I’ve spoken about R before and I’ve done a bit of work in it but, and here’s why I’m going, I’ve done all of it from within a heavily quantitative Computer Science framework. What excites me about this course is that I will be working with people from a completely different spectrum and with a set of text analyses with which I’m not very familiar at all. Let me post the text of the course here (from this website) [my bold]:
Text collections such as the HathiTrust Digital Library and Google Books have provided scholars in many fields with convenient access to their materials in digital form, but text analysis at the scale of millions or billions of words still requires the use of tools and methods that may initially seem complex or esoteric to researchers in the humanities. Large-Scale Text Analysis with R will provide a practical introduction to a range of text analysis tools and methods. The course will include units on data extraction, stylistic analysis, authorship attribution, genre detection, gender detection, unsupervised clustering, supervised classification, topic modeling, and sentiment analysis. The main computing environment for the course will be R, “the open source programming language and software environment for statistical computing and graphics.” While no programming experience is required, students should have basic computer skills and be familiar with their computer’s file system and comfortable with the command line. The course will cover best practices in data gathering and preparation, as well as addressing some of the theoretical questions that arise when employing a quantitative methodology for the study of literature. Participants will be given a “sample corpus” to use in class exercises, but some class time will be available for independent work and participants are encouraged to bring their own text corpora and research questions so they may apply their newly learned skills to projects of their own.

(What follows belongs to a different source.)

{"compound": "MoCaSiO5", "space_group": "C2/c", "method": "PBEsol", "remark": "doubtful: the moment doesn't fit the electron count, so bands are partly filled on this k-mesh", "largest on-site spin moment [μB]": 0.934}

There are two things I like about this: firstly that I will be exposed to such a different type and approach to analysis that is going to be immediately useful in the corpus analyses that we’re planning to carry out on our own corpora, but, secondly, because I will have an intensive dedicated block of time in which to pursue it. January is often a time to take leave (as it’s Summer in Australia) – instead, I’ll be rugged up in the Maryland chill, sitting with like-minded people and indulging myself in data analysis and learning, learning, learning, to bring knowledge home for my own students and my research group.
So, this is my Summer Camp. My time to really indulge myself in my coding and just hack away at analyses and see what happens.

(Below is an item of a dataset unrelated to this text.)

Simulation summary

According to r2SCAN+rVV10, the etch step SF6(g) → F (on 1 Zr) + F (on 2 Zr) + SF4 (on 1 Zr), where the SF4 is held only through its F, with no bond from its S to the surface (SF6 breaking its S-F bond) on unmodified (-111) face of monoclinic-phase ZrO2 (surface area of 1.33 nm² per cell) has a ZPE contribution to the adsorption energy of the unreacted adsorbed state of 0.01 eV. At the transition-state theory on optB88-vdW//r2SCAN+rVV10 level, the reaction O-H* + Ru(cymene)(chd) → O-Ru(cymene)(chd·H)* (Ru(cymene)(chd) = (1,3-cyclohexadiene)(p-cymene)ruthenium) at a full inhibitor layer of (dimethylamino)trimethylsilane (bound by SiMe3(NMe2) + H* → SiC3H9* + C2H7N; 0.7 per nm²) on methylated a-SiO2 representing SiOCH, with surface densities of 2.8 nm⁻² for Si-CH3 and 1.4 nm⁻² for OH (A = 1.45 nm², P = 10 Pa) (remark: not checked against measurements; from a constrained structure, not a true saddle; one patch of a glass that a learned potential made; the slab may have a lower form; with estimated vibrations) shows an Arrhenius Ea of the reaction from the adsorbed state at 250 °C of 1.57 eV, a log10[k(250 °C)/s⁻¹] for the adsorbed precursor state reacting of -3.3, a log10 kr (reverse reaction, kr in s⁻¹) at 250 °C of 1.0 and a log10 of the site-normalized forward reaction rate in s⁻¹ at 250 °C, treating the reaction as irreversible of -8.4. At the DD-r2SCAN level, a pair made of an O-for-N substitution and a C-for-Si substitution (ON–CSi) in β-Si3N4 (lowest-energy structure taken separately for each charge) (remark: not checked against measurements) shows an E(+1/0) - E_VBM of 3.70 eV, a ∂(ε(+1/0) − E_VBM)/∂P of 4 meV/GPa and a pressure coefficient of the (+1/0) transition level relative to the conduction band, as depth below the CBM of 10 meV/GPa. At the optB88-vdW//rev-vdW-DF2 level, CHNH2* dissociation to CHNH* + H* on Si-terminated PtSi(011) (cell axes ordered b < a < c) (remark: not checked against measurements) shows a reaction energy with each species adsorbed separately of -0.16 eV. At the HSE06 level, Co on Ga's site in InGaZnO4 (space group P2/m) (Ga and Zn ordered in rows, charge +1, spin 3/2, about Cs symmetry, nucleus: Zn with 4 O at 1.97 to 2.01 Å, 3.36 Å from the atom with the most spin, mean of 2 alike) (remark: the ground state is unsure; the sign means little, as η is near 1) shows a CQ(⁶⁷Zn) of 8.74 MHz and a nuclear quadrupole coupling asymmetry η of 0.94. At the r2SCAN+rVV10 level, SF4 adsorbed on bare anatase TiO2(101) (coverage 0.86 per nm², reacted: split into SF3 (on O) and F (on Ti), 1 S-F bond opened) shows a total Bader charge on the initial adsorbate atoms of -0.09 e and a change in vacuum level on adsorption of 0.47 eV. According to ωB97X-D3(BJ), the reactant complex of the gas-phase reaction Al(CH3CH(CH3)O)(CH3)2 + SiH(NH2)3 → AlH(CH3)2 + Si(NH2)3(OCH(CH3)2) (singlet; second reactant: a molecular model of a hydride on nitride; surface modeled: silicon nitride) has an entropy with respect to the infinitely separated reactants (298 K, 1 bar) of -201.4 J/(mol K), an aluminum–nitrogen interatomic distance for the additional bond joining the reactants of 2.03 Å, a MBO(Al–N) for the additional bond between reactants 1 and 2 of 0.55 and a Hirshfeld partial charge summed over the first reactant's atoms of -0.26 e. According to r2SCAN+rVV10, the 180° domain wall on (21-30) in wurtzite MgS (an IDB* with a kink every 2½ cells, whose step moves those kinks) (remark: not checked against measurements) has a domain wall formation energy per unit area of 103.9 mJ/m², a domain-wall migration barrier per unit area of 68.4 mJ/m², a critical field for barrierless motion of the entire domain wall at 0 K of 19 MV/cm and a difference in polarization between the domains on either side of the wall of 109.3 μC/cm2.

I’ve also signed up to a group who are going to work on the “Million Syllabi Project Hack-a-thon“, where “we explore new ways of using the million syllabi dataset gathered by Dan Cohen’s Syllabus Finder Tool” (from the web site). 10 years worth of syllabi to explore, at a time when my school is looking for ways to be able to teach into more areas, to meet more needs, to create a clear and attractive identity for our discipline? A community of hackers looking at ways of recomposing, reinterpreting and understanding what is in this corpus?
How can I not go? I hope to see some of you there! I’ll be the one who sounds Australian and shivers a lot.